I’m beginner in image processing. I have two binary classes as subdirectory which total of 496 images and I have an issue with the last batch that has remainder of 13 images. So, instead of tf.dataset tensor (32, 300, 300, 3), there’s (16, 300, 300, 3) in the last batch. Actually, I noticed:
- after shuffle it contains 13 batches
- after batching it produces only 1 batch (I assume it is the remainder batch)
- when drop_remainder the data is empty
Why does it left with only 1 batch after shuffle?
image_size = (300, 300)
batch_size = 32
train_dataset = image_dataset_from_directory(
dataset_dir,
image_size=(image_size[0], image_size[1]),
batch_size=batch_size,
label_mode="binary",
validation_split=0.2,
subset="training",
seed=123,
)
train_dataset = train_dataset.shuffle(1000)
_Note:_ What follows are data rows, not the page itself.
the Ti adatom on Al-terminated D022 Al3Ti(103), ideal cut, lowest-energy termination by PBEsol (remark: the same calculation in r2SCAN missed its lab check on pure metals' adatoms; its lowest form is Ti on Al's site plus Al adatom; a lower path may exist; may include the magnetism of the slab's underside; uses lower magnetic states in which it wasn't relaxed; this ideal face wouldn't be stable in equilibrium) -> migration energy perpendicular to [010] 1.98 eV, effective diffusion barrier across [010], formation energy plus migration barrier, stoichiometric crystal at 300 °C 2.97 eV, diffusion barrier across [010] measured from the lowest-energy metastable state on the pathway 1.39 eV
acetylacetone (enol) adsorbed on hydroxylated monoclinic HfO2(-111), with 2.3 terminal OH, 2.3 bridging OH and 2.3 H2O per nm², coverage 0.76 per nm², reacted: split into C5H7O2 (on Hf) and H (on O), 1 O-H bond opened by ωB97M-V//r2SCAN+rVV10 (remark: not checked against measurements; other products may be lower) -> ΔE_ads, reactive, from the gas phase (exothermic < 0) -1.48 eV
gaseous AlH2(OH), name: dihydrido(hydroxo)aluminium by CCSD(T)//ωB97X-D3(BJ) (remark: not checked against measurements; the ion is at best metastable) -> electron affinity (adiabatic) 0.05 eV, VDE of the anion 0.77 eV
hexagonal NRe2 (#194), DFT-r2SCAN optimised crystal structure by r2SCAN + SOC -> ballistic-limit conductance per cross-sectional area, current crossing the (0001) plane 0.519 ×10¹⁵ S/m², ballistic-limit conductance per cross-sectional area, current crossing the (10-10) plane 0.685 ×10¹⁵ S/m², ballistic-limit conductance per cross-sectional area, current crossing the (11-20) plane 0.695 ×10¹⁵ S/m², ballistic-limit conductance per cross-sectional area, current crossing the (10-11) plane 0.701 ×10¹⁵ S/m²
amorphous InZnO_x (In/Zn = 5/1), In atom (bonded to 6 O; to 5 O without the defect; 2.84 Å from the defect) at interstitial H (charge -1; as a hydroxyl; nearest metals In at 2.7 Å, In at 2.8 Å, In at 2.8 Å, In at 2.8 Å and In at 2.9 Å) by HSE06 on r2SCAN geometries (remark: such values missed their lab check, which had only other elements; a learned potential made the glass; metals trap two of the electrons, and in HSE06 such forms are almost never as stable as charge +1; includes a lasting rearrangement of the glass) -> QCC C_Q for In-115 204 MHz
5-atom Pt cluster on the Ag(111) surface, unreacted adsorbed state by PBEsol (remark: the same calculation in r2SCAN+rVV10 missed its lab check; a larger cell may hold a lower, longer shape; rests on an intact structure that is metastable against reacting with the surface) -> energy of the heaped or upright form less the flat-lying form 0.85 eV
an isolated pair of neutral Tc and Hg atoms, lowest electronic state found, positive if the Hg end is positive by scalar-relativistic r2SCAN -> dipole moment at a separation of 0.4 Å -3.93 D, dipole moment at a separation of 0.45 Å -1.56 D, dipole moment at a separation of 0.5 Å -3.79 D, dipole moment at a separation of 0.6 Å -6.21 D, dipole moment at a separation of 0.7 Å -4.82 D, dipole moment at a separation of 0.8 Å -0.49 D
bare Si(100), with buckled dimers (p(2×2)), PH3 adsorbed, 1.18 nm² cell by transition-state theory on HSE06-D3(BJ)//r2SCAN+rVV10 (remark: not checked against measurements) -> Arrhenius E_des for intact molecular desorption at 250 °C 1.29 eV, base-10 logarithm of the rate constant for desorption of the intact molecule in s⁻¹ at 150 °C 0.3, base-10 logarithm of the rate constant for desorption of the intact molecule in s⁻¹ at 250 °C 3.2, base-10 logarithm of the rate constant for desorption of the intact molecule in s⁻¹ at 350 °C 5.2, base-10 logarithm of the rate constant for desorption of the intact molecule in s⁻¹ at 450 °C 6.6
the gas-phase dissociation GaH3(NMe3) → GaH2(NMe3) + H by B2GP-PLYP-D3(BJ)//ωB97X-D3(BJ) (remark: not checked against measurements) -> energy required to break the bond at T = 0 K 3.51 eV
CH2CCCHCHC* → CHCCCHCHC* + H* on Ni/Si-terminated NiSi(111) by rev-vdW-DF2 -> length of the breaking C-H bond in the transition state 1.62 angstrom, imaginary frequency of the transition state (magnitude, rigid slab) 1079 1/cm, q_ads(TS), net Bader charge -3.58 e, ZPE correction to the forward barrier -0.17 eV
Cu2O(100) with 5.6 bridging OH per nm² (a model of copper's native oxide), reaction Mo(NMe2)4 → Mo(NMe2)3* + NMe2* (with further changes of bonds; Mo(NMe2)4 = tetrakis(dimethylamido)molybdenum), 1.43 nm² cell by rev-vdW-DF2//r2SCAN+rVV10 (remark: not checked against measurements; other bonds change too) -> reaction energy to the adsorbed products, relative to the separated reactants -1.28 eV
gas-phase dissociation InMe3(NCMe) → InMe3 + MeCN, NCMe: acetonitrile by ωB97M-V//ωB97X-D3(BJ) (remark: not checked against measurements) -> energy required to break the bond at T = 0 K 0.45 eV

Simulation summary

Ru2PtCuAl2 intermetallic (space group P4/mmm) | r2SCAN+rVV10+SOC (remark: doubtful: it includes the strain energy of another functional's geometry) | enthalpy of formation: -0.43 eV per atom
NbRuCoAg intermetallic (space group Pmmm) | PET-OMat-S (machine-learned potential) | enthalpy of formation: 0.14 eV per atom
CaPbMo2O8 (space group I-4) | AM05 (remark: doubtful: it includes the strain energy of another functional's geometry) | enthalpy of formation: -2.14 eV per atom
Ag2PbMnCl6 (silver lead manganese chloride) (space group R-3) | r2SCAN | enthalpy of formation: -1.14 eV per atom
CrTiZrN3 (chromium titanium zirconium nitride) (space group I4mm) | PBEsol | enthalpy of formation: -1.40 eV per atom
A15 trivanadium silicide (space group Pm-3n) | r2SCAN+SOC | enthalpy of formation: -0.51 eV per atom; vs measured: formation enthalpy -150.7 kJ/mol (cubic)
Rh8CoNi (space group P2/m) | LDA (remark: doubtful: it includes the strain energy of another functional's geometry) | enthalpy of formation: 0.04 eV per atom
FeCo3Pt intermetallic (space group P21/m) | PBEsol | enthalpy of formation: -0.03 eV per atom
Ir3Ni intermetallic (space group P4/mmm) | vdW-DF-cx (remark: doubtful: it includes the strain energy of another functional's geometry) | enthalpy of formation: 0.02 eV per atom
BaAs2Te2Se6 (space group P-1) | r2SCAN | enthalpy of formation: -0.43 eV per atom
AsNbO4 (space group P-1), sheet, 1 layer | r2SCAN+D3(BJ)-ATM | enthalpy of formation: -2.16 eV per atom
Sc6PtSeS (space group P-6) | r2SCAN | enthalpy of formation: -1.11 eV per atom
Ti2Ru3Ni2Al3 intermetallic (space group P4mm) | r2SCAN | enthalpy of formation: -0.74 eV per atom
YbNiGa intermetallic (space group Pnma) | PBEsol | enthalpy of formation: -0.56 eV per atom
ordered Ga0.5Al0.5As (space group P-3m1) | r2SCAN+rVV10+SOC (remark: doubtful: it includes the strain energy of another functional's geometry) | enthalpy of formation: -0.15 eV per atom
TaWMo2 intermetallic (space group Imm2) | HSE06 (remark: doubtful: it includes the strain energy of another functional's geometry) | enthalpy of formation: -0.14 eV per atom
Rb2BaCd2SeS3 (space group Cm) | AM05 (remark: doubtful: it includes the strain energy of another functional's geometry) | enthalpy of formation: -1.21 eV per atom
Ti5GeSb2 (space group I4/mcm) | r2SCAN | enthalpy of formation: -0.67 eV per atom
Sc2NbVO8 (scandium niobium vanadium oxide) (space group Amm2) | GAM | enthalpy of formation: -2.58 eV per atom
CoCuSn4 (space group R-3m) | SevenNet-l3i5 (machine-learned potential) | enthalpy of formation: -0.04 eV per atom
V2CAs2 (space group R-3m), sheet, 1 layer | HSE06+D3(BJ) (remark: doubtful: it includes the strain energy of another functional's geometry) | enthalpy of formation: -0.34 eV per atom
CeSn intermetallic (space group P63/mmc) | PBEsol | enthalpy of formation: -0.23 eV per atom
ZrMoHfTaC2N2 (space group C2/m) | r2SCAN+rVV10 (remark: doubtful: it includes the strain energy of another functional's geometry) | enthalpy of formation: -1.12 eV per atom
ordered Mg0.4Cd0.2Zn0.4Te (space group I-4m2) | r2SCAN | enthalpy of formation: -0.75 eV per atom
BaSrHfSe4 (barium strontium hafnium selenide) (space group Pm) | MACE-MPA-0+D3(BJ) (machine-learned potential) | enthalpy of formation: -1.71 eV per atom
Y3LuCu4C4 (yttrium lutetium copper carbide) (space group I-42m) | r2SCAN+SOC | enthalpy of formation: -0.32 eV per atom
MgZn2SnSe4 (magnesium zinc tin selenide) (space group I-42m) | PET-OMAD-S (machine-learned potential) | enthalpy of formation: -0.61 eV per atom
CaLa2ZrO6 (calcium lanthanum zirconium oxide) (space group P21/c) | r2SCAN+D3(BJ)-ATM | enthalpy of formation: -3.70 eV per atom
ordered GaSc0.5Al1.5N2P (space group Cm) | PET-OMAD-S (machine-learned potential) | enthalpy of formation: -0.73 eV per atom
ordered W0.4Mo0.6Se2 (space group Cm), isolated sheet, 1 layer | r2SCAN-L (remark: doubtful: it includes the strain energy of another functional's geometry) | enthalpy of formation: -0.65 eV per atom
Ta3Nb2VAs3P3 (space group C2) | r2SCAN | enthalpy of formation: -0.81 eV per atom
Cd2SSe (space group I-42d) | r2SCAN | enthalpy of formation: -0.77 eV per atom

With ωB97M-V//ωB97X-D3(BJ), we obtain for the SnH2F⁺ + F + 2e⁻ channel in electron ionization of gaseous SnH2F2 (remark: not checked against measurements) a thermodynamic threshold (T = 0 K) of 13.07 eV.
Calculations on the gas-phase dissociative ionization e⁻ + NsBu2 → CH3CH2CHNCH(CH3)CH2CH3⁺ + CH3 + 2 e⁻ (parent molecule: di-sec-butylaminyl radical) with PBE0-D3(BJ)//ωB97X-D3(BJ) (remark: not checked against measurements) yield a thermodynamic threshold (T = 0 K) of 9.05 eV.
With CCSD(T)//ωB97X-D3(BJ), we obtain for the electron-induced dipolar dissociation of gaseous InH(OH)2 into H⁻ and In(OH)2⁺ (remark: not checked against measurements) a thermodynamic threshold (T = 0 K) of 9.92 eV.
Calculations on the electron-attachment-induced fragmentation of vapor-phase CF3CHFCF3 into CF3CHCF3⁻ and neutral F (parent molecule: 1,1,1,2,3,3,3-heptafluoropropane) with ωB97M-V//ωB97X-D3(BJ) (remark: not checked against measurements) yield a thermodynamic threshold (T = 0 K) of 2.02 eV.
With CCSD(T)//ωB97X-D3(BJ), we obtain for the gas-phase dissociative ionization e⁻ + GaH(OH)2 → Ga(OH)2 + H⁺ + 2 e⁻ (remark: not checked against measurements) a thermodynamic threshold (T = 0 K) of 17.04 eV.
Calculations on the gas-phase dissociative electron attachment e⁻ + HfCp(NMe2)2 → Hf(NMe2)2 + Cp⁻ with PBE0-D3(BJ)//ωB97X-D3(BJ) (remark: not checked against measurements) yield a thermodynamic threshold (T = 0 K) of 2.51 eV.
With PBE0-D3(BJ)//ωB97X-D3(BJ), we obtain for the gas-phase dissociative ionization e⁻ + FeCpCl(CO)2 → FeCl(CO)2⁺ + Cp + 2 e⁻ (remark: not checked against measurements) a thermodynamic threshold (T = 0 K) of 10.35 eV.
With B2GP-PLYP-D3(BJ)//ωB97X-D3(BJ), we obtain for the gas-phase dissociative electron attachment e⁻ + Ni(OH)(acac) → Ni(OH) + acac⁻ (acac: acetylacetonato) (remark: not checked against measurements; spin-contaminated; an electronic state is unsure) a thermodynamic threshold (T = 0 K) of 1.89 eV.
Calculations on dissociative electron capture by gaseous BCl2(OSiH3) to form the BCl2⁻ anion and neutral SiH3O with CCSD(T)//ωB97X-D3(BJ) (remark: not checked against measurements) yield a thermodynamic threshold (T = 0 K) of 5.02 eV.
With CCSD(T)//ωB97X-D3(BJ), we obtain for the gas-phase ion-pair formation e⁻ + Hacac → CH3C(CH)OH⁻ + CH3CO⁺ + e⁻ (parent molecule: acetylacetone (enol)) (remark: not checked against measurements) a thermodynamic threshold (T = 0 K) of 10.40 eV.
With PBE0-D3(BJ)//ωB97X-D3(BJ), we obtain for the gas-phase DEA reaction HfClBr3 + e⁻ → HfBr3 + Cl⁻ (remark: not checked against measurements) a thermodynamic threshold (T = 0 K) of 1.66 eV.
Calculations on the gas-phase dissociative ionization e⁻ + HfCl4(OMe2) → HfCl4 + Me2O⁺ + 2 e⁻ with ωB97M-V//ωB97X-D3(BJ) (remark: not checked against measurements) yield a thermodynamic threshold (T = 0 K) of 10.52 eV.
Calculations on the dissociative (e,2e) reaction of gas-phase GeBr leading to Br⁺ and atomic Ge with ωB97M-V//ωB97X-D3(BJ) (remark: not checked against measurements; an atom's spin-orbit lowering may be too small) yield a thermodynamic threshold (T = 0 K) of 15.14 eV.
Calculations on the SnCl(NH2)⁺ + Cl + 2e⁻ channel in electron ionization of gaseous SnCl2(NH2) with B2GP-PLYP-D3(BJ)//ωB97X-D3(BJ) (remark: not checked against measurements) yield a thermodynamic threshold (T = 0 K) of 10.84 eV.
With B2GP-PLYP-D3(BJ)//ωB97X-D3(BJ), we obtain for the TaCl2⁺ + H + 2e⁻ channel in electron ionization of gaseous TaHCl2 (remark: not checked against measurements) a thermodynamic threshold (T = 0 K) of 10.72 eV.
With CCSD(T)//ωB97X-D3(BJ), we obtain for the gas-phase dissociative electron attachment e⁻ + Ge(O)Me → GeO + CH3⁻ (remark: not checked against measurements) a thermodynamic threshold (T = 0 K) of 0.40 eV.
Calculations on the gas-phase DEA reaction InCl(NH2)2 + e⁻ → In(NH2)2 + Cl⁻ with PBE0-D3(BJ)//ωB97X-D3(BJ) (remark: not checked against measurements) yield a thermodynamic threshold (T = 0 K) of 0.46 eV.
Calculations on the MgCl⁺ + SH⁻ channel in the electron-impact ion-pair dissociation of gas-phase MgCl(SH) with PBE0-D3(BJ)//ωB97X-D3(BJ) (remark: not checked against measurements) yield a thermodynamic threshold (T = 0 K) of 9.05 eV.
With B2GP-PLYP-D3(BJ)//ωB97X-D3(BJ), we obtain for the electron-attachment-induced fragmentation of vapor-phase CrBr2 into CrBr⁻ and neutral Br (remark: not checked against measurements; a ground state's spin is unsure) a thermodynamic threshold (T = 0 K) of 1.96 eV.
With ωB97M-V//ωB97X-D3(BJ), we obtain for the gas-phase dissociative ionization e⁻ + SiF3(StBu) → SiF2(StBu) + F⁺ + 2 e⁻ (remark: not checked against measurements) a thermodynamic threshold (T = 0 K) of 24.33 eV.
Calculations on the gas-phase ion-pair formation e⁻ + Ti(C5Me5)(OMe)2 → Ti(OMe)2⁺ + C5Me5⁻ + e⁻ with B2GP-PLYP-D3(BJ)//ωB97X-D3(BJ) (remark: not checked against measurements) yield a thermodynamic threshold (T = 0 K) of 9.05 eV.
Calculations on the gas-phase ion-pair formation e⁻ + Pt(CO)3(NH3) → Pt(CO)3⁻ + NH3⁺ + e⁻ with B2GP-PLYP-D3(BJ)//ωB97X-D3(BJ) (remark: not checked against measurements) yield a thermodynamic threshold (T = 0 K) of 9.00 eV.
With ωB97M-V//ωB97X-D3(BJ), we obtain for Ca(OH)(g) + e⁻ → Ca(g) + OH⁻(g) (remark: not checked against measurements) a thermodynamic threshold (T = 0 K) of 2.21 eV.
Calculations on the gas-phase ion-pair formation e⁻ + CF3CF2CHF2 → C2F5⁻ + CHF2⁺ + e⁻ (parent molecule: 1,1,1,2,2,3,3-heptafluoropropane) with ωB97M-V//ωB97X-D3(BJ) (remark: not checked against measurements) yield a thermodynamic threshold (T = 0 K) of 10.59 eV.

First-principles data

When the reaction N2H4 → NHNH2* + H* (dissociative adsorption) on (110) face of molybdenum with 0.5 monolayer of atomic oxygen in a (2×1) superstructure on threefold-coordinated hollow sites (surface supercell of 1.12 nm²) is calculated with RPBE//r2SCAN+rVV10 (remark: not checked against measurements), the adsorption energy before reaction (negative if bound) is -0.58 eV, the reaction energy (from the separated reactants to the product) is -0.56 eV and the reaction energy (from the separated reactants to the product, at the best site found) is -1.27 eV. We ran rev-vdW-DF2//r2SCAN+rVV10 on the ligand transfer F* + Hacac → acac* + HF, which hands acac to a top Hf atom (originally bonded to 5 F and 3 O) on F-terminated m-HfO2(-111) (18.3 F nm⁻²) (cell area 1.31 nm²) (remark: not checked against measurements; the starting site has a lower form; the surface is metastable, as it has a lower form) and found that its adsorption energy before reaction (negative if bound) is -1.15 eV and its reaction energy (from the separated reactants to the separated products) is -0.31 eV. We ran ωB97M-V//r2SCAN+rVV10 on the reaction Ge2H6(g) → GeH3* + GeH3* (dissociative adsorption) at the two atoms of one dimer (bare Si and bare Si) on otherwise H-covered Si(001)-2×1, with one Ge atom just under the site (2.36 nm² cell) (remark: not checked against measurements) and found that its adsorption energy before reaction (negative if bound) is -0.61 eV and its reaction energy (from the separated reactants to the product) is -2.80 eV. We ran HSE06-D3(BJ)//r2SCAN+rVV10 on the reaction AlMe2(OiPr) → AlMe(OiPr)* + Me* (dissociative adsorption) on bare β-Si3N4(0001) (1.50 nm² cell) (remark: not checked against measurements) and found that its adsorption energy before reaction (negative if bound) is -5.62 eV, its reaction energy (from the separated reactants to the product) is -6.90 eV and its reaction energy (from the separated reactants to the product, at the best site found) is -7.00 eV. We ran rev-vdW-DF2//r2SCAN+rVV10 on the etch step (*Si)2SiCl2 + F2(g) → (*Si)SiCl2F + *SiF (F2 breaking the Si-Si back bond; once the site has reacted with 1 Cl2) on Si(111) with every top Si atom bearing a single Cl (cell area 1.15 nm²) (remark: not checked against measurements; an adsorbed atom starts beneath the surface; includes the strain of a crowded layer) and found that its adsorption energy before reaction (negative if bound) is -0.11 eV and its reaction energy (from the separated reactants to the product, at the best site found) is -7.37 eV. When the reaction Hf-O-H* + Hf(NMe2)4 → Hf-O-Hf(NMe2)3* + HNMe2 (next cycle's ligand exchange; following O-H* + HfCl4 → O-HfCl3* + HCl and then O-HfCl3* + H2O → O-HfCl2(OH)* + HCl and then O-HfCl2(OH)* + H2O → O-HfCl(OH)2* + HCl and then O-HfCl(OH)2* + H2O → O-Hf(OH)3* + HCl; the grafted Hf is bonded to one O and one OH of the surface) on SiO2(101) surface (α-cristobalite) bearing 4.9 OH/nm² as single silanols (surface supercell of 1.63 nm²) is calculated with HSE06-D3(BJ)//r2SCAN+rVV10 (remark: not checked against measurements), the adsorption energy before reaction (negative if bound) is -2.02 eV and the reaction energy (from the separated reactants to the separated products, at the best site found) is -1.67 eV. We ran RPBE//r2SCAN+rVV10 on the reaction SiH2Cl2(g) → SiHCl2* + H* (dissociative adsorption) at the two atoms of one dimer (bare Si and bare Si) on clean silicon (001) 2×1 surface with one carbon atom just beneath the site (surface supercell of 2.36 nm²) (remark: not checked against measurements) and found that its adsorption energy before reaction (negative if bound) is 0.22 eV and its reaction energy (from the separated reactants to the product) is -1.74 eV. We ran HSE06-D3(BJ)//r2SCAN+rVV10 on the ligand transfer F* + BCl3 → Cl* + BFCl2, which hands Cl to a top Al atom (originally bonded to 3 O and 3 F; already with 1 Cl in place of as many F) on fluorinated α-Al2O3(0001), with 15.3 F per nm² (1.37 nm² cell) (remark: not checked against measurements) and found that its adsorption energy before reaction (negative if bound) is -0.41 eV and its reaction energy (from the separated reactants to the separated products, in the surface's lowest form found) is 0.58 eV.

Calculated properties

We ran DFT-HSE06 on wurtzite GaN with Mg on 16.7% of the cation sites and Ge on 16.7% of the cation sites (stress-free, one quasi-random Ga32Mg8Ge8N48 cell, single domain) (remark: the same calculation in r2SCAN+rVV10 missed its lab check) and found that its 33 component of the piezoelectric strain tensor d is 3.3 pm/V, its 31 component of the piezoelectric strain tensor d is -1.6 pm/V, its 15 component of the piezoelectric strain tensor d is -3.2 pm/V and its effective piezoelectric coefficient d33,f of a clamped film along c is 2.44 pm/V.

When a B dopant on a Ge site adjacent to the Si vacancy in zinc-blende SiGe (an ordered alloy, charge -1, spin 1, about C3v symmetry, nucleus: B with 3 Si at 2.04 Å, part of the defect, 4.22 Å from the atom with the most spin) is calculated with DFT-HSE06 (remark: the ground state is unsure), the nuclear quadrupole coupling constant of ¹¹B is 4.05 MHz, the EFG asymmetry parameter η is 0.00 and the net spin within the atom's Voronoi cell is -0.004 electrons.

We ran DFT-r2SCAN on the recoil ejection of SiF from the surface of Si(100)-(2×1), with one Cl on each dimer atom, then modified (Cl replaced by F: 6.8 per nm²) (kick along the outward normal to the group SiF as a whole, which has 3 Si-Si bonds to the surface and whose Si lies 1.51 Å below the highest atom, 1.18 nm² cell at 0 K) (remark: Bader's method divides the host's own bonds unreliably) and found that its Bader partial charge on the recoil silicon atom before it is kicked is 0.82 e and its mean Bader charge on the bonded Si neighbors before the kick is 0.26 e.

When the band of the symmetric Si-Cl stretch of Cl bonded to Si (one mode per cell) at the reacting site after the step O-H* + Si2Cl6 → O-Si(SiCl3)Cl2* + HCl (SiCl3 = trichlorosilyl) on amorphous SiO2 with 4.1 OH per nm² (1.5 nm² cell) is calculated with r2SCAN+rVV10 (remark: not checked against measurements; one small patch, and a learned potential made the glass; the product may have lower forms; less sure, as it couples to atoms that were held), the infrared intensity I$_{⊥}$ (per cell, field perpendicular to the surface plane) is 25 km/mol.

When an O atom (bonded to 2 In and 1 Ga; to 3 In and 1 Ga without the defect; 3.40 Å from the defect) at an O vacancy (charge +2; the missing O was bonded to 1 In, 2 Ga and 1 Zn; nearest metals Ga at 1.9 Å, Ga at 2.0 Å, Zn at 2.1 Å, In at 2.5 Å and Zn at 3.7 Å) in amorphous InGaZnO4 of low density (5.24 g/cm³) is calculated with HSE06 on r2SCAN geometries (remark: such values missed their lab check; a learned potential made the glass; includes a lasting rearrangement of the glass), the ¹⁷O quadrupolar coupling constant C_Q is 5.32 MHz.

We ran r2SCAN+rVV10 on Ce-substituted Pca2₁ Hf$_{0.5}$Zr$_{0.5}$O$_{2}$, 18.8% of cation sites (zero stress, single Hf$_{13}$Zr$_{13}$Ce$_{6}$O$_{64}$ SQS, single domain, axis 1 ∥ long axis, axis 3 ∥ P (fluorite reference)) (remark: not checked against measurements) and found that its piezoelectric stress constant e33 is -1.54 C/m2, its piezoelectric stress constant e31 is -1.15 C/m2, its piezoelectric stress constant e32 is -1.50 C/m2, its piezoelectric stress constant e15 is -0.11 C/m2 and its piezoelectric stress constant e24 is 0.70 C/m2.

We ran DFT-PBEsol on the step along [011] on the Al-ended (100) surface of NiAl [Pm$\bar{3}$m, No. 221] (unreconstructed, one layer high, from the vicinal (6 -1 1) surface with terraces 12.2 Å wide, third lowest-energy edge termination in PBEsol at midway chemical potentials, whose least coordinated atom is Al with 4 neighbours, with 1 more Al atom per period than the crystal and its terraces would have, for the Al atom with 4 neighbours within 2.98 Å) and found that its displacement u$_{⊥}$ from the bulk lattice site (normal to the vicinal plane, positive outwards) is -0.22 Å and its mean bond strain with respect to the bulk crystal is -3.7 %.

We ran optB88-vdW//rev-vdW-DF2 on the reaction Rh(C2H4)2(Cp)* → Rh(C2H4)(Cp)* + C2H4* on Rh(111) precovered with 5.7 NH per nm² (1.57 nm² cell) (remark: the same calculation in rev-vdW-DF2 missed its lab check on clean surfaces' barriers) and found that its intrinsic activation energy of the surface step, from the adsorbed reactant is 1.52 eV and its E$_{TS}$ relative to the gas-phase reactant is 0.48 eV.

train_dataset = train_dataset.batch(
batch_size=batch_size, drop_remainder=True
).prefetch(buffer_size=AUTOTUNE)
print(train_dataset.cardinality().numpy())
1
When you create train_dataset
, it’s already batched into size 32
because you specified batch_size=32
in image_dataset_from_directory()
When you call
.batch()
again on an already batched dataset, it tries
to batch the batches, which effectively creates batches of batches
Code Correction
train_dataset = image_dataset_from_directory(
dataset_dir,
image_size=image_size,
batch_size=batch_size,
label_mode="binary",
validation_split=0.2,
subset="training",
seed=123,
)
train_dataset = train_dataset.shuffle(1000).prefetch(buffer_size=AUTOTUNE)